Every shrine agency keeps the various priests updated – not through emails or digital devices, but the old-fashioned way, through newspapers and magazines.
There are currently 80,000 Shinto shrines in total, that is one for every 1,500 inhabitants of Japan. That is expected to decline due to the demographic downtrend, as shrines will be merged with the neighboring ones. But they will not be put to secular use, unlike deconsecrated churches in the West, which have been converted into hotels or pubs. If the legal registration of the sanctuary expires, they will be abandoned and no one will dare to touch them; they still remain sacred places.
As is the mikoshi, commonly known as the “house of the divinity” that the priest shows me with the utmost care. It’s a heavy wooden palanquin that is safely parked in the most concealed place of the shrine.
What does it carry?
“It is the deity itself. In the form of a mirror, but it depends on the area,” Kai-san says. “It may well be that many years ago it was a stone or even a tree branch. Nobody really knows for sure.”

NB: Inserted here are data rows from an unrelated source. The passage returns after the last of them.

[DFT-HSE06] tetragonal SnCu2Au in I-4m2: D(E) averaged from about 0.2 eV below to about 0.2 eV above E_F = 0.209 states/eV per atom
[DFT (LDA)] orthorhombic Au2Nb5Ta3 in Amm2: computed VBM–CBM gap = 0.00 eV
[r2SCAN+rVV10] trigonal Ga2CaSi2 in P-3m1: cell volume per atom = 20.7 A^3/atom
[HISS+SOC] orthorhombic In3CuLa4 in Pmm2, -1% uniaxial strain along [010]: cell volume per atom = 31.3 A^3/atom
[DFT-r2SCAN] tetragonal ZrTi4N4 in I4/m: D(E) averaged from about 0.2 eV below to about 0.2 eV above E_F = 0.476 states/eV per atom, VRH shear modulus G = 140.0 GPa, Hill-averaged Young's modulus = 352.1 GPa, single-crystal elastic constant C11 = 446.5 GPa, single-crystal elastic constant C12 = 123.8 GPa, single-crystal elastic constant C13 = 146.8 GPa
[DFT-PBEsol] β-tin(IV) nitride (remark: without LO-TO splitting): top zone-centre optical mode = 758 1/cm
[DFT-PBEsol] trigonal VTi4ZrN6 in P3m1: single-crystal elastic constant C33 = 507.8 GPa, single-crystal elastic constant C44 = 223.1 GPa, Poisson's ratio (Voigt–Reuss–Hill average) = 0.240, longitudinal wave velocity of the polycrystalline aggregate = 9.508 km/s, polycrystalline transverse sound velocity = 5.558 km/s, Debye temperature derived from elastic moduli = 864.9 K
[DFT-HSE06] rhombohedral BSiPN4 in R3: computed VBM–CBM gap = 5.66 eV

Calculated properties

formula	symmetry	case	functional	calculated smallest direct gap [eV]
InGaB2N4	I-42m, no. 121	+1.6% [001] uniaxial strain	r2SCAN	2.218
DFT results

| Formula | Space group | Functional | Remark | CdSiPAs–CdGePAs mixing energy (Cc endmembers as reference) [meV/atom] |
|---|---|---|---|---|
| Cd2SiGeP2As2 | P1, triclinic | PBE0 | doubtful: it includes the strain energy of another functional's geometry | -0.315 |
| Cd4Si3GeP4As4 | P1 | DFT (LDA) | doubtful: it includes the strain energy of another functional's geometry | 0.441 |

We ran r²SCAN+rVV10 on InGa3N4(010) [Cm] [wurtzite (11-20)] covered by YAg(110) [Pm-3m] and found that its closest atomic contact across the interface is 2.16 angstrom and its interfacial dipole energy is -0.89 eV.
When SiO2(101) [P4_12_12] covered by SrPd2(111) [Fd-3m] is calculated with r²SCAN+rVV10, the closest atomic contact across the interface is 2.17 angstrom and the interfacial dipole energy is -3.84 eV.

But we know with certainty that the local sacred festival, Ohoshi Matsuri, has been going on for more than 600 years. This festival consists of a crowd of young local people carrying the mikoshi around the neighborhood on their shoulders, shouting “the kamisama (deity) has arrived!” Then the deity, sheltered by thick curtains and amid dances and the sounds of flutes and drums, will be delivered to the next town. Here it will provide protection to its residents for another year before it will be passed on to the next village, so keeping the tradition and the faith alive.
And it’s very possible that none of this would still be occurring today if it wasn’t for the essential contribution from the same women who were consigned to live their lives under the anonymous label of kanai.